# ACTION ITEM
According to the article on transdisciplinarity and interdisciplinarity, what is the inappropriateness that its investigation is restricted to?
BEGIN SOURCE DOCUMENT
This article considers the conception of transdisciplinarity (TD) as a knowledge distinct from disciplinary knowledge modes and especially drawing a distinction with interdisciplinarity (ID) as the most integrated disciplinary knowledge approach to problems. Both are within the genus of knowledge or gneosology.

This article is not about quality processes but a reconceptualisation of disciplinary knowledge that arguably leads to a significant improvement in the quality of learning. The distinction between TD and ID hinges on considering knowledge as a complex system and the notion of weak and strong emergence of situated knowledges in attempts to solve problems within the complex systems that create them. In using this distinction, the article dispels any consideration that ID and TD are the same, or continuous extensions of the same thing. It further then suggests that, through the contribution of TD’s strong emergent properties (a property that a complex system or collection of system parts has but which individual parts do not possess), universities should help us to ‘cope with the traumatic experience of having to readjust the totality of our conditions of existence’ (Latour, Citation2016, p. 10).

This article is restricted to an investigation of the inappropriateness of considering ID and TD as interchangeable, as is often done in the education literature and policy documents. In doing so, transdisciplinarity is conceptualised as an exploration of ontology rather than a distinctive epistemological method, as proposed in some of the literature, and is an additional feature to a knowledge ecology that embraces disciplines’ hegemony of verifiers of knowledge while suggesting that they operate in different categories of knowledge within one multi-layered knowledge ecology as one integrated gnoseology.
END SOURCE DOCUMENT
BEGIN PROVIDED RECORDS
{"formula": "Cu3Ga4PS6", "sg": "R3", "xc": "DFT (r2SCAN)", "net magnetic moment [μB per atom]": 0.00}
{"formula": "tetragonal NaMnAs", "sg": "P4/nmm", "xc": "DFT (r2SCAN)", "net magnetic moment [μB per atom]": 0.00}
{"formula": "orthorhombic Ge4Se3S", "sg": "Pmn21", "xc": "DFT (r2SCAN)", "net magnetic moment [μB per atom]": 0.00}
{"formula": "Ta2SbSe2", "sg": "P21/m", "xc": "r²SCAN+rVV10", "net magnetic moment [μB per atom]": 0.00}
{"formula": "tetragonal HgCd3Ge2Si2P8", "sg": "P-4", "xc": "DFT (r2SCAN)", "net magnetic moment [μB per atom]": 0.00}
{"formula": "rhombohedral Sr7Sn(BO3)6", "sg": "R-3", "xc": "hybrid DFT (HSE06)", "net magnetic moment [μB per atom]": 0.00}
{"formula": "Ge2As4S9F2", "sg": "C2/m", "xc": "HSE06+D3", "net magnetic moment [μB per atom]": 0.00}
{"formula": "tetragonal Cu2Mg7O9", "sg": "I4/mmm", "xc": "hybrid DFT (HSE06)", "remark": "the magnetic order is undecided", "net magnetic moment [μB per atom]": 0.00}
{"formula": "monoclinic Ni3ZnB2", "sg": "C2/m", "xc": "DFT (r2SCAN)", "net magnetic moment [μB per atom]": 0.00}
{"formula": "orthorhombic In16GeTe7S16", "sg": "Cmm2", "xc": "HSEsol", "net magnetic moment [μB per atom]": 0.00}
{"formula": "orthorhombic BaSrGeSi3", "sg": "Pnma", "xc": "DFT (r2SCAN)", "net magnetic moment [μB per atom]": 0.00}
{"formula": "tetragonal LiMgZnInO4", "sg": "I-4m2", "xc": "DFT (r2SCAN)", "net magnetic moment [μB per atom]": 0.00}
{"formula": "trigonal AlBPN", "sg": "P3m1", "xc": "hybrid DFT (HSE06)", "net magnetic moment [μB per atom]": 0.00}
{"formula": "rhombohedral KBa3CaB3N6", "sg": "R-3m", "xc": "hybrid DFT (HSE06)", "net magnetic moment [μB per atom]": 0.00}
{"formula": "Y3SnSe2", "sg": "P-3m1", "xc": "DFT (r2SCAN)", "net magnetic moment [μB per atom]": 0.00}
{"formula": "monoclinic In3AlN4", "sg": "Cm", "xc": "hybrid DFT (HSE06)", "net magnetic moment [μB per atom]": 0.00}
END PROVIDED RECORDS
BEGIN PROVIDED RECORDS
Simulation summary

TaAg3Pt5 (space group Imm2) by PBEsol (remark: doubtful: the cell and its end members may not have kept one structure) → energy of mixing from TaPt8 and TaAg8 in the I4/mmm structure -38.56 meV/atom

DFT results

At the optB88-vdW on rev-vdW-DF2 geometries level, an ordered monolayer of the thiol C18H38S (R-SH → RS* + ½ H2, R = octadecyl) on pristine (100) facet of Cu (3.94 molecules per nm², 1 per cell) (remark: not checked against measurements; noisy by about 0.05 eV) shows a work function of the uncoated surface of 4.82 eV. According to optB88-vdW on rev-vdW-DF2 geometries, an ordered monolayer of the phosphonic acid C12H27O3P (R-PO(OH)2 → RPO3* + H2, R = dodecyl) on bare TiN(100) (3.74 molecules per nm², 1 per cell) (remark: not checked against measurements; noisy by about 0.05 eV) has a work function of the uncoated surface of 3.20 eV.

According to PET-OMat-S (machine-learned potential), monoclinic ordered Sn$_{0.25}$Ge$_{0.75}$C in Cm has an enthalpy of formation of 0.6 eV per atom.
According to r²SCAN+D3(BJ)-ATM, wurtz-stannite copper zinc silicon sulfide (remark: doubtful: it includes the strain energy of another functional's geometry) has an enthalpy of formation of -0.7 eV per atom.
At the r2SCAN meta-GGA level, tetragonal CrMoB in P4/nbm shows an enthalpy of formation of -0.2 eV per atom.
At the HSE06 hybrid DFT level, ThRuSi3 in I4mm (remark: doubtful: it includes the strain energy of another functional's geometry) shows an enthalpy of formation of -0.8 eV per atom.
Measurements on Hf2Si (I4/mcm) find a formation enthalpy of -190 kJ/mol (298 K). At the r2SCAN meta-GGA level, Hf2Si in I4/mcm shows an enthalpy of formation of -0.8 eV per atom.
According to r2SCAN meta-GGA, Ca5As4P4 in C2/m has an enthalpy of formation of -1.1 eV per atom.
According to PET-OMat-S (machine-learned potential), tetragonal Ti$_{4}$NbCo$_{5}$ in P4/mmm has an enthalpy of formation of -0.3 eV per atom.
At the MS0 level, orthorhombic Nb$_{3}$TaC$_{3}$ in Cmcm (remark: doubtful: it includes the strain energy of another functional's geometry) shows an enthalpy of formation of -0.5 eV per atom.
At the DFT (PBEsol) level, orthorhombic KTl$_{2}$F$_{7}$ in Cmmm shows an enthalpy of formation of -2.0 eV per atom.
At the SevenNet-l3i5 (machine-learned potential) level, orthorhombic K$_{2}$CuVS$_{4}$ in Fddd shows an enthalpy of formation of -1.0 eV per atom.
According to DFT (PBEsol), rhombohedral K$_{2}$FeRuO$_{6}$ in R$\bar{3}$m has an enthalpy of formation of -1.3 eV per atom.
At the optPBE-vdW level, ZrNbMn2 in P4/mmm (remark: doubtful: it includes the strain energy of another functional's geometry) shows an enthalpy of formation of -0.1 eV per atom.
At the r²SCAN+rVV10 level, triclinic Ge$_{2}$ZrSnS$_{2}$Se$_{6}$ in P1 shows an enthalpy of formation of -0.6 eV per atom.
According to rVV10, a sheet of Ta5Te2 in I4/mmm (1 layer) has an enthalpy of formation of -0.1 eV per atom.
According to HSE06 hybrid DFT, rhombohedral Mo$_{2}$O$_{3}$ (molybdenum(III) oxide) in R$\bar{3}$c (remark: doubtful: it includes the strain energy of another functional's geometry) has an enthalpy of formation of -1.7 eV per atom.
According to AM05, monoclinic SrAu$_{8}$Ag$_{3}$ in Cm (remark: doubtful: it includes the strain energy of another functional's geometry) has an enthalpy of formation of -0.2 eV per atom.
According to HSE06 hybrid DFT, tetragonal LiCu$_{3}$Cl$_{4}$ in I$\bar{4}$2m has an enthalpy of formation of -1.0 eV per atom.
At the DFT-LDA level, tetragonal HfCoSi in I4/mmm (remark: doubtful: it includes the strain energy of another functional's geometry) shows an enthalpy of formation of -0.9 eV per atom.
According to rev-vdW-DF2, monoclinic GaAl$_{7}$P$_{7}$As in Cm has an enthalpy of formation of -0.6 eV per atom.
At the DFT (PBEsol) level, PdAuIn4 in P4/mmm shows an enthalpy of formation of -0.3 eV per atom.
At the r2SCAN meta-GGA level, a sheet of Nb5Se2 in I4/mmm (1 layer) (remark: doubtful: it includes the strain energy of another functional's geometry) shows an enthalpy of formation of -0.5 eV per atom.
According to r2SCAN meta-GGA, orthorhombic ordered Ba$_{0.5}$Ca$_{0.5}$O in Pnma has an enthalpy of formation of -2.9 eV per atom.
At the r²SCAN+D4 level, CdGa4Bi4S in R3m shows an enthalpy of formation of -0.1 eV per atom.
END PROVIDED RECORDS
# ANSWER TO THE PROBLEM
The inappropriateness of considering interdisciplinarity (ID) and transdisciplinarity (TD) as interchangeable.